» Parts of the exercise
[1] In the car text, what would the car not need if it had no windshield?
[2] Decide whether each statement agrees with the car text. For each, answer yes or no and quote the words of the text that decide it.
(a) The hump on the hood came from something that flew off the engine.
(b) The hood makes it easier to get to the engine.
(c) One suggestion is to make the tires out of solid rubber.

This car is loaded with extra parts.  For instance, notice that hood with all the paint on it and the little hump.  That hump was caused sometime when something flew off the engine and instead of heading off somewhere the driver wouldn’t have to deal with it, bounced it back into the engine compartment.

Paint is a definite useless extra, and the hood doesn’t do anything except make it more difficult to get to the engine.  Same as that windshield.  Just something else to break.  If the car didn’t have a windshield it wouldn’t need windshield wipers forever wearing out.

Look at all that expensive, useless crap they hang on those cars.  Bumper.  Mirrors, lights.  Just more stuff to go wrong or get knocked off.  Something covering the radiator.

More useless paint, little signs hung all over the place, hubcaps.  Reflectors.

All that stuff on the tires to wear out.  If they’d just wrap the hubs with electrical tap they’d never go flat.  Or make them out of solid rubber so’s a person could wear them all the way down to the axles, or at least the hubs.

» Supplied information
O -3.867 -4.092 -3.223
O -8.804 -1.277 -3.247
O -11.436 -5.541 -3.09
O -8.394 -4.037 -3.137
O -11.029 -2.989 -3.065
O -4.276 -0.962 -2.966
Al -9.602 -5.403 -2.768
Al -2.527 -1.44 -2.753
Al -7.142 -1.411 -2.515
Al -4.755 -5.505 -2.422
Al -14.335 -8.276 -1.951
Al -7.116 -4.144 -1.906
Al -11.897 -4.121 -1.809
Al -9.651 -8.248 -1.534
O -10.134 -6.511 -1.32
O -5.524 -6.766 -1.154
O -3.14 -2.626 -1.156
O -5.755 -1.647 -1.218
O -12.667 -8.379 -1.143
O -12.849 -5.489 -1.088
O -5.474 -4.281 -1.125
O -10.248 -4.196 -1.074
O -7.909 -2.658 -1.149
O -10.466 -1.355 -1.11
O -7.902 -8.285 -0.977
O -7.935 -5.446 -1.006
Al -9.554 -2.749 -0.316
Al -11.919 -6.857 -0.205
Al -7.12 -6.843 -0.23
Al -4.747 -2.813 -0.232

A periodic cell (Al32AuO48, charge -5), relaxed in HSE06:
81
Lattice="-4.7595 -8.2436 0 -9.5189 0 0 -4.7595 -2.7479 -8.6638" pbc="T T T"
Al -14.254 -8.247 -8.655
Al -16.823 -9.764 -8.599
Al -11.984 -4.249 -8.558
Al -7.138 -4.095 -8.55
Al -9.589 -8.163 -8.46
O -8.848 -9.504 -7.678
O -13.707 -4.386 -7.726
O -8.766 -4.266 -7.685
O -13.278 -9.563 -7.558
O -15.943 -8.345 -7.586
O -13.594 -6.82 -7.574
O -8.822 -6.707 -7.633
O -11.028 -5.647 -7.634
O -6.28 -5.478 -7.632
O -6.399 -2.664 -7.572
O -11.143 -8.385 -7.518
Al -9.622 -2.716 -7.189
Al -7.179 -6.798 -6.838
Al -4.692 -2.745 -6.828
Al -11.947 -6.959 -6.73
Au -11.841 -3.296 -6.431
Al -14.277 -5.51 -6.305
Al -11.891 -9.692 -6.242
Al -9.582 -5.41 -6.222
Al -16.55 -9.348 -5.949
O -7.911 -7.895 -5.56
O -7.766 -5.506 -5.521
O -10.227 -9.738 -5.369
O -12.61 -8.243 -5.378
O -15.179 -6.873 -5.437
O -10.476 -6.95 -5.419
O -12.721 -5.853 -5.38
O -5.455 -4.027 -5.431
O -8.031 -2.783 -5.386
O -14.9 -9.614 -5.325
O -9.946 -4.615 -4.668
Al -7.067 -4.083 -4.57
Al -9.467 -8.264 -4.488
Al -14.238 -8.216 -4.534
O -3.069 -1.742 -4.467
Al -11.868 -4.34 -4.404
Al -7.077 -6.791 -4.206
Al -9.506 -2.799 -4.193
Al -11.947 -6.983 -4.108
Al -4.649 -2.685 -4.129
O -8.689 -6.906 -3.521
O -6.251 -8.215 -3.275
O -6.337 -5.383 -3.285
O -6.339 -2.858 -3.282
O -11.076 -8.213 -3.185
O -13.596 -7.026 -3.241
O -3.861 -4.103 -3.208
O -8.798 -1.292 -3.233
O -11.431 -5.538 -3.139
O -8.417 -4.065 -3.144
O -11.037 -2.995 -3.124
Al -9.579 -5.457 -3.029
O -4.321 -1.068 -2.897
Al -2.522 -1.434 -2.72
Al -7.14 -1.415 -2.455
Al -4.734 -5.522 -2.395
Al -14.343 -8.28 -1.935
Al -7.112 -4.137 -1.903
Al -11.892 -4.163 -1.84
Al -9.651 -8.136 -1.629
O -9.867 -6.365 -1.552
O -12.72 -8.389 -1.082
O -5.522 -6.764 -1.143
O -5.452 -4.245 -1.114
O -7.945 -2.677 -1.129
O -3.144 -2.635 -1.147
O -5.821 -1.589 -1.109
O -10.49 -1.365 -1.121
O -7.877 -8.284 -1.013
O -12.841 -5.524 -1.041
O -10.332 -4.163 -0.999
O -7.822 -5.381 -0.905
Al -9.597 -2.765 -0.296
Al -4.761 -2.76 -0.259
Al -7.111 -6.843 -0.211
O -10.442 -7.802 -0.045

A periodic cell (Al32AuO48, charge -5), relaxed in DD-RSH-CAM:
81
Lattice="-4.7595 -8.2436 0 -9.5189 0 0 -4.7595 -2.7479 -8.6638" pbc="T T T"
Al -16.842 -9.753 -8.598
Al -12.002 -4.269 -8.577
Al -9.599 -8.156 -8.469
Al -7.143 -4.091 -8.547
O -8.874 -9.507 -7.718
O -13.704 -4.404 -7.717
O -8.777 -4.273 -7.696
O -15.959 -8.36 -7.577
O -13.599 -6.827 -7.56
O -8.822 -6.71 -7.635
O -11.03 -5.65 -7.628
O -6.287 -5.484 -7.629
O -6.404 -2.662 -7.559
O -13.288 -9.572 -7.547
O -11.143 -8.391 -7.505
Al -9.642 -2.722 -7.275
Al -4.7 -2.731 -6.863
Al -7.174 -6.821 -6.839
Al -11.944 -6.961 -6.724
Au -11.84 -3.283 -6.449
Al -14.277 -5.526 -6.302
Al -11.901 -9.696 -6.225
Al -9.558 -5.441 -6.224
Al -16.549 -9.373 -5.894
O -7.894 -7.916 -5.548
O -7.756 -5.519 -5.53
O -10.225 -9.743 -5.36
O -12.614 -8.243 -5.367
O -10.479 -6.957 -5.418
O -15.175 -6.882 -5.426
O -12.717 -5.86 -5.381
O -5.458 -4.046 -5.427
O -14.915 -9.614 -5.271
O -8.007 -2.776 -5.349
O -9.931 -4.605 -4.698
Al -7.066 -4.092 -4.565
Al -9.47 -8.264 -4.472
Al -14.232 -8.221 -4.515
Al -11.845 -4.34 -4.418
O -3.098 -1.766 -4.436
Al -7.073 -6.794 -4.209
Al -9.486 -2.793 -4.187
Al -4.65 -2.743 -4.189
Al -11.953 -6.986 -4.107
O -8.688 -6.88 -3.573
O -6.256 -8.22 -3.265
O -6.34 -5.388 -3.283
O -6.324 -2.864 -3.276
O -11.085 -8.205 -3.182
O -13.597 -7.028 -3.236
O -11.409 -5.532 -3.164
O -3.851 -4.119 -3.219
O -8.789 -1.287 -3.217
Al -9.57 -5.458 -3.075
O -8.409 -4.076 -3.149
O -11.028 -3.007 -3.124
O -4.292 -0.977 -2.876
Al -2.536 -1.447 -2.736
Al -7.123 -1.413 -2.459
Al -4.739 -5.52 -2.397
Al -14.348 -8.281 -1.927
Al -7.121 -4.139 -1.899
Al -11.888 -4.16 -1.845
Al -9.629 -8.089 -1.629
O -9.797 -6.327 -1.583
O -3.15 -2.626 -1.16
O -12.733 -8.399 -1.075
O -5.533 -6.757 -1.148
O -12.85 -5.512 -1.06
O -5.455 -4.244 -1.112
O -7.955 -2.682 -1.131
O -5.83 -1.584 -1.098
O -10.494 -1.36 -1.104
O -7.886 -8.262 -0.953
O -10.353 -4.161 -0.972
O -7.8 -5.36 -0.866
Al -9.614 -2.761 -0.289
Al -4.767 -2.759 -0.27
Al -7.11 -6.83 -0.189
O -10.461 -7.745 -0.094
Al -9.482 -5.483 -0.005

==

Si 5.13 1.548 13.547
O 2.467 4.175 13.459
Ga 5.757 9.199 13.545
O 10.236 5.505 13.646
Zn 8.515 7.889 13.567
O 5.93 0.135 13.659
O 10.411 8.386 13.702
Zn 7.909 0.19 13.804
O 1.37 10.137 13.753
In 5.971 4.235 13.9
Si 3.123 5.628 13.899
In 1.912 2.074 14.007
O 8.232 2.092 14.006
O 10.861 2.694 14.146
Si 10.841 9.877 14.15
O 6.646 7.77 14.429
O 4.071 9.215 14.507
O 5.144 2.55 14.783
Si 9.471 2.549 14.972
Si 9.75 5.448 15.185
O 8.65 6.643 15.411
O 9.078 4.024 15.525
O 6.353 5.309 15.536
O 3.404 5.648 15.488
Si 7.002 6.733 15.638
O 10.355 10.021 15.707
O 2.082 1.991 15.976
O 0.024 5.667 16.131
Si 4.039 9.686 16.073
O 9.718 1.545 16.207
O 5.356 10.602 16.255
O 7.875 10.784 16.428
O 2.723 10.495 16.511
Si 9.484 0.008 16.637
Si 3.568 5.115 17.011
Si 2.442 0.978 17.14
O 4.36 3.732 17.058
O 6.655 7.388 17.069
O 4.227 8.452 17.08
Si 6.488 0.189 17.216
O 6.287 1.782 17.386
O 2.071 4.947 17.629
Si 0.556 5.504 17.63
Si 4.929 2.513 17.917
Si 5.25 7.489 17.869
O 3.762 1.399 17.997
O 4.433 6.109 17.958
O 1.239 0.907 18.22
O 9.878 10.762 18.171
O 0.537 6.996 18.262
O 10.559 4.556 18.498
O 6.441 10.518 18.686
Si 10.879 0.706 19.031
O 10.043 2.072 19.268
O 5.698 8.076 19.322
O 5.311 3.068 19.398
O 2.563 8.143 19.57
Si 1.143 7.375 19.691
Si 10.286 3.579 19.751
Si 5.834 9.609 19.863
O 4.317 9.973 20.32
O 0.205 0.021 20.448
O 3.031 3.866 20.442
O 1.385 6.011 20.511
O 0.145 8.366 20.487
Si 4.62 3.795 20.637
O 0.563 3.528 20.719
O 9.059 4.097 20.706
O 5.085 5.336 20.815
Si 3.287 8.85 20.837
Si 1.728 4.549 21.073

--

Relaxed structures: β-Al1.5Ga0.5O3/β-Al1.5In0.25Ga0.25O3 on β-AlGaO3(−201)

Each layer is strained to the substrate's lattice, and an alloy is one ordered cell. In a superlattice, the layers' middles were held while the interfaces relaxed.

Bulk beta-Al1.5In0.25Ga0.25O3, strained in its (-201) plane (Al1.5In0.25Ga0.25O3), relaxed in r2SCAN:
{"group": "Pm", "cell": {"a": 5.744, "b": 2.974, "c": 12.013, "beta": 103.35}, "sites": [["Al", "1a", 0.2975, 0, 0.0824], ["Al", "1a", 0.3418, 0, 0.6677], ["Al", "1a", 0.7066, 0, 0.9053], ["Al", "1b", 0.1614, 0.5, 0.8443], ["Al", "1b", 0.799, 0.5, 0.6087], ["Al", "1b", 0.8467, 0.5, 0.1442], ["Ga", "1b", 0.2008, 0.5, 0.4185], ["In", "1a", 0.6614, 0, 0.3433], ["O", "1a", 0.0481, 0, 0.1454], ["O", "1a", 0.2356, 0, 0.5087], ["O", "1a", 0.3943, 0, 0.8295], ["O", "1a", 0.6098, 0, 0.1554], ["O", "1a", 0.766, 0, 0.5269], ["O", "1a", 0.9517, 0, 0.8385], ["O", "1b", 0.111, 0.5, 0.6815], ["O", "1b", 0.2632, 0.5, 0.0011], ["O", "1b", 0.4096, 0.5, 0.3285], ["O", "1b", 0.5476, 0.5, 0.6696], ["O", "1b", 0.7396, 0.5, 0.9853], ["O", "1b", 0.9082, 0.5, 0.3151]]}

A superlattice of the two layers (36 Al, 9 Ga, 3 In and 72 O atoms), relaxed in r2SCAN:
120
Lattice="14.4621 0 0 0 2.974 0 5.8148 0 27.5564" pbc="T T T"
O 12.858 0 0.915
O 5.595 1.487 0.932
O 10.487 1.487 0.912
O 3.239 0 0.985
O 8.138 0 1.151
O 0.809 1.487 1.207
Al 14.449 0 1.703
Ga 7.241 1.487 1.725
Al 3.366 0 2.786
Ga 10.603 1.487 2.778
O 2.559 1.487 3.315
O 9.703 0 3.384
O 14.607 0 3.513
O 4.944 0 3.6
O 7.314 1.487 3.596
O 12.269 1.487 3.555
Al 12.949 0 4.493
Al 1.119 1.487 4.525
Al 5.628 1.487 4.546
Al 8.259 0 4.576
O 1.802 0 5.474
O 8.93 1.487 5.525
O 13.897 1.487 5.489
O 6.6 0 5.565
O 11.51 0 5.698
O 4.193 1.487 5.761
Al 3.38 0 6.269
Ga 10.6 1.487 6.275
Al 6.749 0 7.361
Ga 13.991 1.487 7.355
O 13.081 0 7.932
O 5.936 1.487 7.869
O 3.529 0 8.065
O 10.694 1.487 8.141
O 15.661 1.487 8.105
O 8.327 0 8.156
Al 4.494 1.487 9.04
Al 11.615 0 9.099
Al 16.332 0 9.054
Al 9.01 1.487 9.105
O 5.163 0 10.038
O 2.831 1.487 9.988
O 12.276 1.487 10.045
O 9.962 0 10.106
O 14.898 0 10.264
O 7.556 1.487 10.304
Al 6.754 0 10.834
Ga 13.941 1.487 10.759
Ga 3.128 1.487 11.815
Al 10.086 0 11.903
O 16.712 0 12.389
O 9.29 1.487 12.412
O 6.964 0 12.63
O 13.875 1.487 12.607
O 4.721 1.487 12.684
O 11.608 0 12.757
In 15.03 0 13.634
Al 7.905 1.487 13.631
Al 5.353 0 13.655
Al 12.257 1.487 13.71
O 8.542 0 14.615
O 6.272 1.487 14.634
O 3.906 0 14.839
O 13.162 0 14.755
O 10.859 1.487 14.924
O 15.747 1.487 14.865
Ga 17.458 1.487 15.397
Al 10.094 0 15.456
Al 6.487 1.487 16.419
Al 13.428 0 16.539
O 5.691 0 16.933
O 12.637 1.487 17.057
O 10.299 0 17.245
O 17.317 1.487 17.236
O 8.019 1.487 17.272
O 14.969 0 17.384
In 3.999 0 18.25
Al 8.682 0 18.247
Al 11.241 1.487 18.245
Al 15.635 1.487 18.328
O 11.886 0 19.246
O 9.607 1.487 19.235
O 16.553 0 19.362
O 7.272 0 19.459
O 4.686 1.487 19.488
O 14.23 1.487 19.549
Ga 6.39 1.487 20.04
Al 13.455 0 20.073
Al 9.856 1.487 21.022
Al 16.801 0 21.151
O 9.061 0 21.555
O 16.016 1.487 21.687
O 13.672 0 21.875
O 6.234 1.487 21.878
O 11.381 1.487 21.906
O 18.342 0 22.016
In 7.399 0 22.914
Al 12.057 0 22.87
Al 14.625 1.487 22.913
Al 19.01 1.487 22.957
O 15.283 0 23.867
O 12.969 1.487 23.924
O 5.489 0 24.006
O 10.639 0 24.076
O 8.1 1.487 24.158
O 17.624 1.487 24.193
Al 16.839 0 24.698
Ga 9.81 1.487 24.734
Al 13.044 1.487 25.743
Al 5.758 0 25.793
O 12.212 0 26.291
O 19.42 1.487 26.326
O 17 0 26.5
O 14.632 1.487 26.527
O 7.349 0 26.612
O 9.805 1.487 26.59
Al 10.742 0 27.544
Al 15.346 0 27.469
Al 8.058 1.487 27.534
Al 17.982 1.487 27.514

» Solutions by task
[1] Windshield wipers.

[2]
(a) Yes: "That hump was caused sometime when something flew off the engine"
(b) No: "the hood doesn’t do anything except make it more difficult to get to the engine"
(c) Yes: "Or make them out of solid rubber"